Marc picture Marc · Sep 28, 2017 · Viewed 8.9k times · Source

I'm doing a neural network prediction with my own datasets using Tensorflow. The first I did was a model that works with a small dataset in my computer. After this, I changed the code a little bit in order to use Google Cloud ML-Engine with bigger datasets to realize in ML-Engine the train and the predictions.

I am normalizing the features in the panda dataframe but this introduces skew and I get poor prediction results.

What I would really like is use the library tf-transform to normalize the data in the graph. To do this, I would like to create a function preprocessing_fn and use the 'tft.scale_to_0_1'. https://github.com/tensorflow/transform/blob/master/getting_started.md

The main problem that I found is when I'm trying to do the predict. I'm looking for internet but I don't find any example of exported model where the data is normalized in the training. In all the examples I found, the data is NOT normalized anywhere.

What I would like to know is If I normalize the data in the training and I send a new instance with new data to do the prediction, how is normalized this data?

¿Maybe in the Tensorflow Data Pipeline? The variables to do the normalization are saved in some place?

In summary: I'm looking for a way to normalize the inputs for my model and then that the new instances also become standardized.

Answer

Lak picture Lak · Sep 29, 2017

First of all, you don't really need tf.transform for this. All you need to do is to write a function that you call from both the training/eval input_fn and from your serving input_fn.

For example, assuming that you've used Pandas on your whole dataset to figure out the min and max

def add_engineered(features):
  min_x = 22
  max_x = 43
  features['x'] = (features['x'] - min_x) / (max_x - min_x)
  return features

Then, in your input_fn, wrap the features you return with a call to add_engineered:

def input_fn():
  features = ...
  label = ...
  return add_engineered(features), label

and in your serving_input fn, make sure to similarly wrap the returned features (NOT the feature_placeholders) with a call to add_engineered:

def serving_input_fn():
    feature_placeholders = ...
    features = feature_placeholders.copy()
    return tf.estimator.export.ServingInputReceiver(
         add_engineered(features), feature_placeholders)

Now, your JSON input at prediction time would only need to contain the original, unscaled values.

Here's a complete working example of this approach.

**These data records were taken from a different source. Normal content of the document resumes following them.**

First-principles data

CrFePd2Pt4 in P4/mmm, No. 123 by MACE-MPA-0 (machine-learned potential) -> C44 117.7 GPa, max. Γ phonon freq. (computed cell) 203.8 cm^-1, mixing enthalpy with respect to P4/mmm CrFePt6 and P4/mmm CrFePd6 -16.19 meV per atom, Poisson's ratio (Hill) 0.312, aggregate compressional wave velocity VP 4.710 km s⁻¹, transverse wave speed cT in a polycrystalline solid 2.460 km s⁻¹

Computed values

When TaO<sub>2</sub>F (P4<sub>2</sub>/mmc) ((001) in-plane biaxial strain of -3%) is calculated with PBE, the energy relative to the unstrained cell is 46.95 meV/atom and the mean in-plane stress, positive in tension is -17.22 GPa.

formula; space group; system; method; remark; ionization potential [eV]
monoclinic Ga₄AlAsSb₄(010) surface; Cm; 8.5 Å thick; r²SCAN; -; 4.91
rhombohedral HgGaSbTe(112̄0) surface; R3m; 6.6 Å thick; LDA; -; 5.11
monoclinic Ga₄Se₃S; Cm; 2D form, 1-layer; r2SCAN+D3(BJ); doubtful; 6.18
cotunnite lead chloride(001) surface; Pnma; 10.0 Å thick; TASK; -; 7.63
KScTi2O6; C2/c; (001) surface, 11.7 Å film; EV93; -; 5.49
BeCdHgS3; P3m1; (11-20) surface, 7.8 Å film; LDA; -; 6.09
SrCaNCl; R3m; (11-20) surface, 3.7 Å film; PBEsol; -; 2.58
Ge₈SeS₃Te₄; -; 2D form; rMS-RPBEl; doubtful; 4.06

RPBE predicts that Ti on the Si site at the (110) twin boundary in MnP-type NiSi (one solute atom per 0.68 nm²) (remark: not checked against measurements) has an energy of the solute at its most stable segregation site minus that on a substitutional site in bulk NiSi of -0.91 eV.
DFT results

## a-InGaZnO4 cooled at a rate of 3 × 10¹² K/s, O atom (bonded to 1 Ga and 3 Zn; 2.69 Å from the defect) at an O vacancy holding two H (charge 0; as two H on metals; the missing O was bonded to 2 In and 1 Zn; nearest metals In at 2.0 Å, In at 2.1 Å, Zn at 2.2 Å, Ga at 2.9 Å and Zn at 3.3 Å)
r2SCAN meta-GGA results
remark: not checked against measurements; a learned potential made the glass; with the core hole its sign may differ
O 1s XPS binding energy shift (initial-state approximation) referenced to the mean of all O sites in the defect-free film: 0.50 eV
initial-state chemical shift of the O 1s XPS binding energy from the same atom's defect-free value: -0.21 eV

DFT results

compound & symmetry & system & functional & remark & result \\
\hline
Au1 Cu1 Sn2 & P-3m1 & - & DFT-PBEsol & doubtful: it includes the strain energy of another functional's geometry & ΔH$_{f}$ -0.2 eV/atom \\
Pt1 Zn2 & Fm-3m & Ni-for-Pt substitution, 1 of 8 replaced & DFT-PBE & doubtful & ΔE$_{sub}$ 1.2 eV \\
Pt1 S4 Sn1 & P2/m & - & PET-OMAD-S+D3(BJ) (machine-learned potential) & - & atomic volume 19 Å³ per atom \\
C1 Hf2 N2 Zr1 & Imm2 & (010) slab, film 6.8 angstroms in thickness & DFT-PBEsol & - & electron work function 2.6 eV \\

First-principles data

C8H7SbO2 (P2_1, No. 4) was studied in rVV10, where its energy of formation equals -0.13 eV/atom.
Within WC, Pd8Zn2Sb (C2/m, No. 12) (remark: doubtful: it includes the strain energy of another functional's geometry) is found to have an energy of formation of -0.39 eV/atom.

https://github.com/GoogleCloudPlatform/training-data-analyst/blob/master/courses/machine_learning/feateng/taxifare/trainer/model.py#L130

tf.transform provides for a two-phase process: an analysis step to compute the min, max and a graph-modification step to insert the scaling for you into your TensorFlow graph. So, to use tf.transform, you first need to write a Dataflow pipeline does the analysis and then plug in calls to tf.scale_0_to_1 inside your TensorFlow code. Here's an example of doing this:

https://github.com/GoogleCloudPlatform/cloudml-samples/tree/master/criteo_tft

The add_engineered() approach is simpler and is what I would suggest. The tf.transform approach is needed if your data distributions will shift over time, and so you want to automate the entire pipeline (e.g. for continuous training).